LO youth pastor arrested on sex charges
Beaverton Police detectives have arrested Ryan Mutchler, 30, on charges of second-degree online sexual corruption of a minor and luring a minor.
Mutchler was a youth pastor at Mountain Park Church in Lake Oswego and assisted with the Aloha High School marching band program on a short-term basis, according to police.
Investigators say Mutchler took part in a text-message conversation over several days with an undercover detective that outlined Mutchler's desires to have a sexual relationship with a 14-year-old girl he met at a church summer camp in June. He was arrested Sept. 7 and taken to the Washington County Jail, although court records show he was released later that day after posting $10,000 bail.
Mountain Park Senior Pastor Greg Borror told The Review on Monday that Mutchler was a part-time employee at the church but that he was "removed from our employ the day after he was arrested."
"We did our due diligence to run a background check," Borror said. "At this time, we have no further statement."
Police say they found out about Mutchler's potential behavior from alert parents who monitored their child's cellphone use, and they say there is a potential for more victims. Any additional victims or anyone with information regarding Mutchler are asked to call 503-629-0111 and speak to a Beaverton Police officer.
Respond to Racism sets next meeting
Willamette University Professor Emily Drew will be the featured speaker on Monday, Oct. 1, when Respond to Racism hosts a conversation about "Power, Privilege and Racial Diversity in Oregon."
The conversation, sponsored by Oregon Humanities, is scheduled from 6-8:30 p.m. on Aug. 6 at the Lake Oswego United Church of Christ, 1111 Country Club Road. Refreshments will be served at 6 p.m.; the program begins at 6:30 p.m.

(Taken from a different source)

r²SCAN's were 13% (0.15 eV) off on average, mostly too small, which passes our bar of 25%. LAK's were 11% off, and HSE06's 12%. In amorphous InGaZnO₄, ZnGa₂O₄ and ZnAl₂O₄, seven separations of O 1s from a metal's line, less the same in that metal's own oxide, were 78% (0.19 eV) off in r²SCAN, which misses that bar, though the sources themselves scatter by about 0.3 eV. The shifts of metal–metal bonds in GaSe and InSe had the right sign and were 33% too small, but are too few for a test. No shift at a vacancy or a hydride was checked. Sites with no such form, which can be most of them, give no value. Two sites that lead to one form count once, and a quantity is over those that have it in all its methods. The methods share their atoms, so they can agree on a difference that is only the sample's scatter."], "members": [{"member": "In:Ga:Zn = 2:1:1, cooled at 10 K/ps", "note": "Over 5 values, with a standard error of about 0.13. In 2, the form is shallow in r²SCAN, and may ionise in a larger cell. In 3, the form leaves a lasting rearrangement of the film. In 5, the form is of a sort that in HSE06 is almost never as stable as charge +1. In 1, the form relaxes to another structure in HSE06.", "r²SCAN": -0.44, "LAK": -0.48, "HSE06": -0.46}, {"member": "In:Ga:Zn = 2:2:1, cooled at 10 K/ps", "note": "Over 10 values, with a standard error of about 0.04. In 10, the form is of a sort that in HSE06 is almost never as stable as charge +1. In 3, the form leaves a lasting rearrangement of the film. In 3, the form is shallow in r²SCAN, and may ionise in a larger cell. In 2, the form relaxes to another structure in HSE06.", "r²SCAN": -0.57, "LAK": -0.61, "HSE06": -0.61}, {"member": "In:Ga:Zn = 2:3:1, cooled at 10 K/ps", "note": "Over 7 values, with a standard error of about 0.08. In 3, the form is shallow in r²SCAN, and may ionise in a larger cell. In 7, the form is of a sort that in HSE06 is almost never as stable as charge +1. In 2, the form leaves a lasting rearrangement of the film.", "r²SCAN": -0.64, "LAK": -0.69, "HSE06": -0.7}], "agreement": {"margin": 0.18, "all methods": {"on_each_member's_sign": {"agree": 3, "disagree": 0}, "on_each_pair's_order": {"agree": 1, "disagree": 0, "too_close_to_tell": 2}}, "LAK against r²SCAN": {"on_each_member's_sign": {"agree": 3, "disagree": 0}, "on_each_pair's_order": {"agree": 1, "disagree": 0, "too_close_to_tell": 2}, "mean_difference": -0.0433, "mean_absolute_difference_as_percent_of_the_mean_size": 7.9, "mean_absolute_difference_in_changes_between_members_as_percent_of_their_mean_size": null}, "HSE06 against r²SCAN": {"on_each_member's_sign": {"agree": 3, "disagree": 0}, "on_each_pair's_order": {"agree": 1, "disagree": 0, "too_close_to_tell": 2}, "mean_difference": -0.04, "mean_absolute_difference_as_percent_of_the_mean_size": 7.3, "mean_absolute_difference_in_changes_between_members_as_percent_of_their_mean_size": null}}}, {"quantity": "the mean 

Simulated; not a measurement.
{"formula": "CaMnP2O7", "space_group": "P-1", "property": "surface energy and band edges", "of": {"face": "(0 1 0)", "termination": "3 O, with Ca at 0.26 Å beneath it as cut"}, "method": {"name": "r²SCAN+U (U = 1.7 eV on Mn) on a slab, with HSE06 for the band edges that are marked so", "program": "dft", "known_error": "Magnets with a gap are untested, and on ten faces of other crystals ionisation energies were on average 0.8 eV too low in r²SCAN and 0.4 eV off in HSE06, and up to 1.7 and 1.1 too low. No slab in those tests had a U."}, "notes": ["The slab was started in the crystal's magnetic order, and no other was tried at the face.", "The band edges are the crystal's own, and leave out the face's states in the gap.", "The moments are sizes, for each element's outermost atoms, however deep those lie. Each is within a sphere whose radius is about 0.4 of its atom's shortest bond, so a change in that bond at the face changes the value by that alone.", "The cut breaks 9.3 Ca–O (2.37 to 2.53 Å) and 4.7 Mn–O (2.26 Å) bonds per nm², for the two new faces together.", "With a U, the d or f electrons at a face may have several states, and no other was sought.", "The slab is bare and stoichiometric. A learned potential (PET-OMat) chose its cut and starting positions, from which r²SCAN+U relaxed it, with its middle held. A reconstruction may have been missed.", "The remaining notes are on the crystal's structure and ground state.", "In our tests on oxides of divalent Mn or Ni, the gap in r²SCAN with a U was mostly too narrow, by up to 1.8 eV.", "r²SCAN+U can choose the wrong magnetic order, or give one to a crystal that really has none."], "structure": {"cell": {"a": 6.548, "b": 6.644, "c": 6.606, "alpha": 65.94, "beta": 83.15, "gamma": 87.22}, "sites": [["Ca", "2i", 0.1298, 0.3147, 0.2358], ["Mn", "2i", 0.3497, 0.7332, 0.3951], ["P", "2i", 0.1459, 0.2405, 0.7357], ["P", "2i", 0.3675, 0.8183, 0.864], ["O", "2i", 0.0199, 0.8087, 0.3822], ["O", "2i", 0.0672, 0.3573, 0.8821], ["O", "2i", 0.2366, 0.0162, 0.9017], ["O", "2i", 0.2537, 0.7588, 0.7098], ["O", "2i", 0.322, 0.3612, 0.5554], ["O", "2i", 0.3673, 0.6439, 0.1006], ["O", "2i", 0.4192, 0.0862, 0.2425]], "relaxed_in": "r²SCAN+U (U = 1.7 eV on Mn)", "starting_structure": "a measured one from the Crystallography Open Database", "slab": {"atoms": 132, "thickness_A": 18.2, "surface_cell": {"a": 8.73, "b": 9.84, "gamma": 89.5}}}, "values": {"surface_energy_J_per_m2": 0.46, "ionisation_energy_eV": 6.77, "electron_affinity_eV": 2.01, "ionisation_energy_hse06_eV": 7.49, "electron_affinity_hse06_eV": 1.68, "gap_at_face_eV": 4.31, "filled_surface_states_above_valence_top_eV": 0.46, "tensile_surface_stress_averaged_over_directions_N_per_m": 1.5, "outer_atoms_move_out_from_slab_middle_A": {"O": {"least": -0.15, "greatest": 0.08}}, "moment_within_spheres_of_topmost_atoms_μB": {"Mn": 4.23}, "their_moment_within_spheres_in_the_crystal_μB": {"Mn": 4.3}}, "ground_state": {"method": "r²SCAN+U", "program": "dft", "energy_above_hull_meV_per_atom": 0, "magnetic_order": "antiferromagnetic"}, "run_times": {"this_property": ["The learned potential PET-OMat, first guess at the structure, which DFT may not use (44 atoms): 12 s on 4 vCPUs (Intel Xeon).", "The learned potential PET-OMat, screening and relaxations of candidate slabs, 4 runs: from 2.9 min (at most 96 atoms, 1 face) to 25 min (at most 200 atoms, 10 faces) on 16 vCPUs, summing to 39 min.", "r²SCAN+U relaxation in a fixed cell, 5 runs (spin-polarised, cell with vacuum): from 2.1 min (88 atoms, 4 k-points, 9 steps) to 9.8 min (220 atoms, 4 k-points, 7 steps) on 16 vCPUs (AMD EPYC), summing to 21 min.", "r²SCAN+U relaxation in a fixed cell (88 atoms, 6 k-points, spin-polarised, cell with vacuum, 8 steps): 7 s on one H100 GPU.", "r²SCAN+U single point, 8 runs (spin-polarised, cell with vacuum): from 33 s (88 atoms, 2 k-points) to 5.3 min (220 atoms, 4 k-points) on 16 vCPUs, summing to 16 min.", "r²SCAN+U single point, 3 runs (44 atoms, spin-polarised): from 49 s (32 k-points) to 2.2 min (36 k-points) on 4 vCPUs, summing to 4.2 min.", "r²SCAN+U single point (88 atoms, 8 k-points, spin-polarised, cell with vacuum): 5 s on one H100 GPU.", "r²SCAN+U single point with band energies, 5 runs (spin-polarised): from 10 s (44 atoms, 18 k-points, bands at 1 k-point) to 16 min (220 atoms, 4 k-points, bands at 14 k-points, cell with vacuum) on 16 vCPUs (AMD EPYC), summing to 27 min.", "HSE06 single point with band energies (44 atoms, 12 k-points, bands at 1 k-point, spin-polarised): 78 s on 16 vCPUs (AMD EPYC).", "HSE06 single point, 3 runs (spin-polarised, cell with vacuum): from 19 min (88 atoms, 2 k-points) to 2.9 h (132 atoms, 2 k-points) on 32 vCPUs, summing to 4.2 h.", "Together these used 163 vCPU-hours and 12 s of an H100.", "These runs were for 3 cuts of its faces together."]}}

For more information, go to tinyurl.com/LORespondOctober.
City honored for water conservation program
Lake Oswego has been honored by the Oregon Water Resources Department for water management and conservation efforts that have reduced historic consumption and peak per-capita water demand by almost 20 percent since 2007.
The City was awarded second place in the "Best Conservation Program" category of the OWRD's Stewardship and Conservation Awards program for large municipalities. Ashland and Bend tied for first-place honors.
"It's a great honor for the City to be recognized for our water conservation efforts and for demonstrating that we are indeed good stewards of our water," said Kevin McCaleb, Lake Oswego's water conservation coordinator. "This recognition shows that the Lake Oswego community does not take our resources for granted, understands the importance of efficient water use and has a strong appreciation for the value of its water, in and out of the Clackamas River."
The City's Water Management and Conservation Program has been in place for more than 10 years. It combines public education about efficient water use, individual assessments of equipment, rebates for appliances and equipment and free water audits to expand awareness of the benefits of sustaining long-term water management best practices.